This spring, we sent Elvis back outside. He'd already begun to lose some leaves, but I was optimistic the warm air and direct sunlight would perk him right up. We had a pretty wet April, and Elvis was looking a little worse for wear. Summer's coming, right? He'll soak up that sunshine and be good as new. By now, most of his leaves had fallen, and his tiny, far-reaching branches were brittle and snapping off. But this summer has been rainy and humid like no other I recall. Grass is moldy, our backyard garden is lackluster. And Elvis? Well, Elvis suffered the ravages of this sauna in which we've been living. Eventually, no amount of pruning or pleading would bring him back. His thick branches shriveled to nothing and his roots withered and rotted. Elvis had left the building.

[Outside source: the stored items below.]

Surrogate-model predictions

beta-Ga2O3 (space group C2/m), Fe_Ga-Na_Ga pair
functional: ML-estimated HSE06
binding energy (positive if they attract) (Fe_Ga(0) + Na_Ga(-1) → Fe_Ga–Na_Ga(-1)): 0.48 eV

bulk 2H-MoS2, Ge-on-Mo substitution and O on the S sublattice side by side
functional: ML-estimated HSE06
remark: shallow levels aren't counted
-1/-2 level, VBM-referenced: 0.76 eV

θ-Al2O3 (space group C2/m), Sn on Al's site next to interstitial Be
functional: ML-estimated HSE06
binding energy (positive if they attract) (Fermi level at mid-gap): -1.13 eV

germanium, Te substituting for Ge and the In_Ge substitutional defect side by side
functional: surrogate HSE06
binding energy evaluated at mid-gap: 0.89 eV

zinc-blende GaAs, +2 state of Ni_i
functional: ML-predicted r2SCAN
rate-limiting migration barrier: 0.69 eV

bixbyite Y2O3, Zr on Y's site next to interstitial Mn
functional: ML-estimated HSE06
binding energy (attraction positive) for Zr_Y(+1) + Mn_i(+1) → Zr_Y–Mn_i(+2): 0.01 eV

hexagonal GeO2, C on Ge's site next to interstitial Co
functional: ML-estimated HSE06
E_B (neutral): 1.23 eV

polar orthorhombic HfO2, Ti on Hf's site next to interstitial Cr
functional: estimated HSE06
association energy for Ti_Hf(0) + Cr_i(+1) → Ti_Hf–Cr_i(+1): 0.55 eV

bixbyite In2O3, W_In-Mn_i complex
functional: ML-HSE06
remark: shallow levels aren't counted
+3/+2 ionization level above the VBM: 2.2 eV

4H-SiC (space group P63mc), O on C's site next to Sc on Si's site
functional: estimated HSE06
neutral-state association energy: 3.86 eV

InP (space group F-43m), S in interstitial configuration carrying total charge -2, zinc-blende
functional: ML-predicted r2SCAN
migration barrier: 1.13 eV

CdTe (space group F-43m), vacancy-assisted S on Te sites (with V_Te), q = +2, zinc-blende
functional: estimated r2SCAN
migration barrier: 1.15 eV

Estimated by a model fitted to DFT

| Crystal | Theory | Remark | Result |
|---|---|---|---|
| Au(111) [Fm-3m]/RbTbSe2(0001) [R-3m] stack | surrogate r2SCAN+rVV10 | this method failed a lab check: work of separation | work of separation (WoS) 0.46 J/m^2 |
| CrSBr(001) [Pmmn]/TeO2(101) [P4_12_12] stack | surrogate r2SCAN+rVV10 | - | work of separation (WoS) 0.2 J/m^2 |
| Pnma NdGaO3(001) on F-43m BP(110) | surrogate r2SCAN+rVV10 | - | work of separation (WoS) 2.24 J/m^2 |
| TiC(100) [Fm-3m]/K3Sb(0001) [P6_3/mmc] stack | surrogate r2SCAN+rVV10 | this method failed a lab check: work of separation | work of separation (WoS) 0.46 J/m^2 |
| P6/mmm LaCu2(0001) on P-3m1 HfS2(0001) | surrogate r2SCAN+rVV10 | this method failed a lab check: work of separation | work of separation (WoS) 1.61 J/m^2 |
| WTe2(001) [Pmn2_1]/TiPtGe(110) [F-43m] stack | surrogate r2SCAN+rVV10 | this method failed a lab check: work of separation | work of separation (WoS) 0.92 J/m^2 |
| Sc(0001) on top of ilmenite-type ZnTiO3(10−14) | surrogate r2SCAN+rVV10 | this method failed a lab check: a work of adhesion's change between two substrates | interfacial cleavage energy 3.19 J/m^2 |
| Sn(100) [I4_1/amd]/Ni2B(211) [I4/mcm] stack | surrogate r2SCAN+rVV10 | - | work of separation (WoS) 2.48 J/m^2 |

All results below come from a machine-learned surrogate that estimates what the named method would give; none is a calculation or measurement. Some random noise has been added.

ML-estimated HSE puts the E_bind for neutral pair from neutral constituents (isolated defects minus complex) for the Va_{N}-Hfᵢ associate in sinoite (disilicon dinitride oxide) at 3.3 eV.
The relaxed separation energy per unit area that ML-estimated r²SCAN assigns to a layer of RuAl(110) on a substrate of VC(110) (rock salt type) with 2.8 atoms of chlorine per square nanometre sandwiched between them (remark: not checked against measurements) is 1.69 J m⁻².
ML-estimated r²SCAN predicts the relaxed work of separation (impurity left on the energetically preferred surface) for Rh(001) on HfO2(100) (polar orthorhombic hafnia structure) with a sheet density of 6.9e14 magnesium atoms per cm² trapped beneath the film (remark: not checked against measurements) to be 0.9 J m⁻².
For Cu(111) bonded to WSi2(001) (molybdenum disilicide type) with a sheet density of 9.7e14 oxygen atoms per cm² in between (remark: this method has passed no lab check, and failed one on pairs that react), the work of adhesion (energy per area to part the interface into relaxed surfaces, leaving the impurity where the energy is lower) at the ML-estimated r2SCAN+rVV10 level of theory is 1.42 J m⁻².
With the ML-estimated HSE functional, the pairing energy (neutral defects, > 0 is attractive) for a Pd–Ge defect pair (Pd_i–Ge_La) in hexagonal lanthanum oxide works out to about 2.1 eV.
The value we adopt for the ML-estimated HSE E_b (neutral defects, positive = bound) of the Mn_i-Li_Si complex in 4H-SiC is about 5.7 eV.
Applied to interstitial sodium in the interfacial region of amorphous ZrN0.19O1.71/SiGe3(001) (remark: an idealized interface; a learned potential made the glass), ML-estimated r²SCAN gives the segregation energy per atom (most stable interface position minus a position inside the semiconductor) as -2.9 eV.
In this work, the total neutral-cluster binding energy for a monovacancy with one C and one Al substituted in its first shell in diamond cubic Si (Fd-3m) at the ML-estimated HSE level is 1.72 eV.
With ML-estimated HSE, the complex binding energy (neutral defects, energy cost of separating the pair) for a pair made of a substitutional Na impurity and the Mo interstitial in Si is about 2.4 eV.
In this work, the segregation energy (minimum dopant energy over interface sites minus its energy within the semiconductor) for an interface between amorphous Ho2Si2O7 and Si(001) containing tungsten at an interstitial site (remark: an idealized interface; a learned potential made the glass) at the ML-estimated r²SCAN level is -0.4 eV.
The value we adopt for the ML-estimated r²SCAN interface segregation energy (lowest-energy interface site minus semiconductor bulk site) of oxygen at an interstitial site sitting between the PdIn film and the SiGe(001) surface (remark: an idealized interface) is -1.34 eV.
Note that the ML-estimated HSE binding energy (positive if they attract) (between neutral defects) for Bi_O-Co_i in A-lanthanum oxide is 3.74 eV.
Method: ML-estimated r²SCAN; property: impurity-modified work of separation; structure: the Tl(0001)/TaC(001) (rock salt type) interface with sulfur at a coverage of 0.56 ML (remark: not checked against measurements); value: 0.6 J m⁻².
System: N on O's site next to interstitial Fe in rutile TiO2 (P42/mnm); functional: ML-estimated HSE; E<sub>bind</sub> (neutral pair from neutral constituents, energy released on pairing): 3.1 eV.

Estimates for ideal, clean interfaces

Crystal, Method, Remark, Result
C2/m Nb2Se(100) on Cmmm Nb5B6(010), surrogate r²SCAN+rVV10, -, interface separation energy 3.37 J/m2
AlAs (100) [F4̄3m]/RuS₂ (100) [Pa3̄] junction, surrogate r²SCAN+rVV10, -, interface separation energy 1.75 J/m2
Ru (0001) [P6₃/mmc]/Cu₂ZnGeSe₄ (001) [I4̄2m] junction, surrogate r²SCAN+rVV10, this method failed a lab check: work of separation, interface separation energy 1.86 J/m2
Zn (0001)/Al-terminated Ti₃AlC₂ (0001), surrogate r²SCAN+rVV10, "this method has passed no lab check, and failed one on pairs that react", work of interfacial separation per unit area 1.79 J/m2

Note: every value here is a machine-learned estimate of the named method's result; none was calculated or measured. Some random noise has been added.

The association energy (positive if bound) for neutral pair from neutral constituents obtained with ML-HSE06 for Al_{Si}-N_{Si} in diamond cubic silicon (#227) is 2.54 eV.
With the ML-r2SCAN functional, the segregation energy (energy change on moving the dopant from inside the semiconductor to its most stable interface site) for one tellurium atom in place of a host Ge atom in the interfacial region of La/Ge (110) (remark: an idealized interface) works out to -3.11 eV.
In the case of Ag (111) deposited over 0.42 ML of fluorine on VN (001) (remark: not checked against measurements), the relaxed work of separation (impurity left on the energetically preferred surface) from ML-r2SCAN is about 0.8 J m⁻².
Based on ML-HSE06, the binding energy E_b for neutral defects (energy released on pairing) for Cd on Ge's site next to interstitial Ni in diamond-cubic Ge (Fd-3m) is estimated at 1.2 eV.
ML-HSE06 puts the association energy (> 0 is attractive) for neutral pair from neutral constituents for Fe on Mg's site next to Re on Mg's site in MgO (Fm-3m) at 1.6 eV.
With exchange and correlation described by ML-HSE06, the binding energy (positive if they attract) (between neutral defects) for Sn_B–Hf_B in BN (boron nitride) (F-43m) is -0.02 eV.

I'm studying Mark 11, in which Jesus curses the fruitless fig tree. Mark says Jesus cursed the tree one day, and by the next it had withered to nothing; Matthew gives his account, and we assume it means the fig tree withered before their eyes. Either way, it was fast -- miraculously fast. In Matthew's account, the disciples question Jesus specifically as to how this could have happened so quickly. But Mark gives an interesting detail: "they saw the fig tree dried up from the roots" (v. 20). From the roots.

Now, I'm no horticulturalist, but plants just don't wither from the root up; sure, trouble may begin there, but the signs of trouble -- the indicators we can first see -- occur further out, in leaves and fruit and stems. (There's a lesson there about sticking close to the One in whom you are "rooted," but that's for another day.) They saw the fig tree dried up from the roots. Maybe this was Mark's way of indicating the thorough decimation of this tree, or maybe it was not just a miracle of time but of order. After considering Elvis' slow, methodical decline from tip to root, it's obvious the withering of this fig tree was anomalous. It just doesn't happen that way...

...at least, not visibly. The things we see are indicators, usually, of what's going on inside, deep down below the soil. My plant-savvy husband believes Elvis' problems began with the soil; that cool nights and humid days led to constant saturation that rotted the roots, preventing the furthermost parts from receiving proper nutrition. Something we could not see, happening below the surface, that sickened and ultimately did Elvis in.

Like Israel. Like us sometimes. Fearful thoughts, eyes and minds permeated with junk television, false teaching, days without quiet time with God, "little" sins that "don't hurt anyone" -- they all lead to decay and sickness. To the day when our lack of fruit shows the world we are dead at the root. Maybe that was Mark's point; maybe he knew the things we see merely reflect the things going on within.

What is going on below the soil in your garden?